ACTION ITEM:
How many lines of the data hold the word "doubtful"? State the number and nothing else.

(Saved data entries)

───

Calculated properties

| Formula | Symmetry | System | Functional | Remark | Result | measured |
|---|---|---|---|---|---|---|
| MgZrPdCd | F4̄3m | - | PBEsol+DMFT | - | maximum dynamically screened moment of a d shell in the paramagnetic state 0.000 Bohr magnetons; max. instantaneous d moment 0.696 Bohr magnetons; mass enhancement m*/m 1.004 | - |
| MgCo2BiO6 | R3 | at 16 GPa | PET-OMat-S (machine-learned potential) | - | mean atomic volume 9.5 A^3/atom | - |
| TiCo | P4/mmm | in the TiIr lattice | PBEsol+SOC | - | calculated band-gap energy 0.00 eV | unstrained TiCo (Pm-3m): band gap 0 eV (a metal, no gap) |
| In₃GaAs₃Bi | P4/mmm | - | GGA-PBEsol | - | mean atomic volume 23.9 A^3/atom | - |
| CuFeBr2I2 | P1 | +2% biaxial strain in the (010) plane | GGA-PBEsol | - | hole eff. mass (directional harmonic avg.) 1.206 m₀; largest local spin magnetic moment μ_spin 3.475 Bohr magnetons; strain energy 1.510 meV per atom; mean in-plane stress σ∥ (positive = tensile) 0.368 GPa | - |
| ZrIn₂ | I4₁/amd | - | r²SCAN | - | mean atomic volume 22.2 A^3/atom | - |
| Be₅Fe | F4̄3m | alternating spin-up and spin-down (001) planes | GGA-PBEsol | - | mean atomic volume 8.1 A^3/atom | - |
| t-ZrO₂ | - | - | PET-OMat-S (machine-learned potential) | - | mean atomic volume 11.6 A^3/atom | volume 11.13 Å³/atom (diffraction) |
| Cu2C3S3 | P-1 | - | PET-OMAD-S (machine-learned potential) | - | incompressibility 44 GPa | - |
| BaCoSe₂O₈ | R3̄ | spin-parallel state | HSE | - | calculated band-gap energy 3.88 eV | - |
| Mn₁₄FeAl | Amm2 | - | SevenNet-0 (machine-learned potential) | without LO-TO splitting | ω_max(Γ) 411 cm-1 | - |
| CaSiSe3 | Pm-3m | - | GAM | - | lowest zone-centre optic mode frequency (negative when imaginary) -153.0 cm-1 | - |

Crystal; Symmetry; Functional; Magnetic moment [Bohr magnetons per atom]
Zr12AlSn3; P4/mmm; DFT (r2SCAN); 0.00
Ba3InPu2O9 (barium indium plutonium oxide); P-3m1; DFT (r2SCAN); 0.47
Na4CrTi3S8 (sodium chromium titanium sulfide); R3m; DFT (r2SCAN); 0.00
LiCeIn2Br6 (lithium cerium indium bromide); P2_1/c; r2SCAN+U; 0.10
Li2AgHgF8 (lithium silver mercury fluoride); P-1; DFT (r2SCAN); 0.00
AsF12Rb6; R-3; DFT (r2SCAN); 0.05
HfTiZnAl; P4mm; DFT (r2SCAN); 0.27
HgNiGe2O6; C2/c; r2SCAN+U; 0.00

Task: estimate the r²SCAN result for an O atom (bonded to 1 In, 1 Ga and 1 Zn; 2.51 Å from the defect) at interstitial H (charge +1; as a hydroxyl; nearest metals Zn at 2.4 Å, Ga at 2.6 Å, Ga at 2.6 Å, In at 3.1 Å and Zn at 3.2 Å) in amorphous InGaZnO4 with a low mass density of 5.53 g cm⁻³ (remark: not checked against measurements; a learned potential made the glass; without the cell's charged background, about 0.2 eV higher per unit of positive charge; with the core hole its sign may differ).
Answer: initial-state ΔBE(O 1s) vs. the O mean in the defect-free film -0.17 eV and initial-state O 1s core-level binding energy shift relative to the same atom in the defect-free structure 0.08 eV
Simulation summary

monoclinic Ag(BF4)2 (C2/m, No. 12) / hybrid DFT (HSE06) / theoretical lowest direct bandgap: 2.76 eV
monoclinic Cs3LaAc2Te6 (C2/m, No. 12) / hybrid DFT (HSE06) / theoretical lowest direct bandgap: 2.69 eV / theoretical fundamental gap including spin–orbit effects: 2.10 eV / theoretical SOC-corrected minimum direct gap: 2.51 eV
monoclinic C6H4N2S3 (Cc, No. 9) / hybrid DFT (HSE06) / theoretical lowest direct bandgap: 3.93 eV / theoretical fundamental gap including spin–orbit effects: 3.91 eV
monoclinic C11H13NO3 (P2_1, No. 4) / hybrid DFT (HSE06) / theoretical lowest direct bandgap: 3.93 eV / theoretical fundamental gap including spin–orbit effects: 3.90 eV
[r²SCAN] Ca4 O6 Pd1 (R-3c), (0001)-plane biaxial strain: -3.6%, cell clamped out of plane: hole mass (harmonic mean over directions) = 1.785 m_e, energy relative to the unstrained cell = 31.53 meV/atom, mean in-plane stress, positive in tension = -11.57 GPa
[GGA-PBEsol] NiAg (R-3m), +0.5% uniaxial strain along [0001]: volume = 13.6 Å³/atom
[GGA-PBEsol] Co1 O2 Pt1 (R-3m), external pressure of 4.5 GPa: mean Fermi velocity = 6.067 10⁵ m/s, Drude plasma energy (mean over directions) = 4.625 eV, Drude plasma energy (in the basal plane) = 5.662 eV, resistivity times mean free path, ρλ (mean over directions) = 19.32 10⁻¹⁶ Ω m², resistivity times mean free path, ρλ (in the basal plane) = 12.89 10⁻¹⁶ Ω m²
[vdW-DF-cx] HfCo6Ge4Si2 (P-6m2): volume = 12.6 Å³/atom
[WC] Rh1 Te2 (Pnnm): density of states within about 0.2 eV of the Fermi level = 0.734 states/eV per atom
[LDA] F2 Na4 S2 Sr1 (P4/mmm): electron effective mass = 0.46 m_e
[r²SCAN] O4 Ta1 Y1 (P-4m2) (remark: doubtful: it includes the strain energy of another functional's geometry): formation energy = -3.35 eV/atom [observed: O4 Ta1 Y1 (M' monoclinic, P2/c): formation enthalpy -2067 kJ/mol, or -3.571 eV/atom (powder, 298 K, oxide melt solution calorimetry with literature oxide enthalpies)]
[AM05] Cd6 S5 Se1 (P3m1), (10-10) biaxial strain, ε = +1.6%: volume = 26.0 Å³/atom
At the r2SCAN+D3(BJ) level, C14H12O8S4 in P-1 (at 4.5 GPa) shows a lattice constant a of 6.637 Å, a lattice constant b of 6.626 Å, a lattice constant c of 8.255 Å, a density of 2.134 g/cm³, a mean distance to the nearest neighbour of 1.247 Å and a shortest distance from S to its first shell of neighbours of 1.731 Å. In the lab, C14H12O8S4 (P-1) shows a = 6.867, b = 7.878, c = 8.434 Å (single crystal, 100 K, single-crystal X-ray diffraction, on the paper's own axes). According to HSE06, Fe7Pd9 in I4/mmm (+1% biaxial strain in the (110) plane, other dimensions held) (remark: not the ground state) has a computed band gap of 0.00 eV. According to r2SCAN, AgAuLiTaTe$_4$ in P222 has a mean electron effective mass of 0.90 m_e. At the PBEsol+SOC level, F$_5$K$_2$Mn in P4/mmm (remark: not the ground state) shows a net magnetic moment of 0.50 μB/atom.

DFT results

UCuP2 [P4/nmm, no. 129] by HSE06 (remark: doubtful: it includes the strain energy of another functional's geometry) -> heat of formation -0.92 eV per atom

───

TASK SOLUTION:
2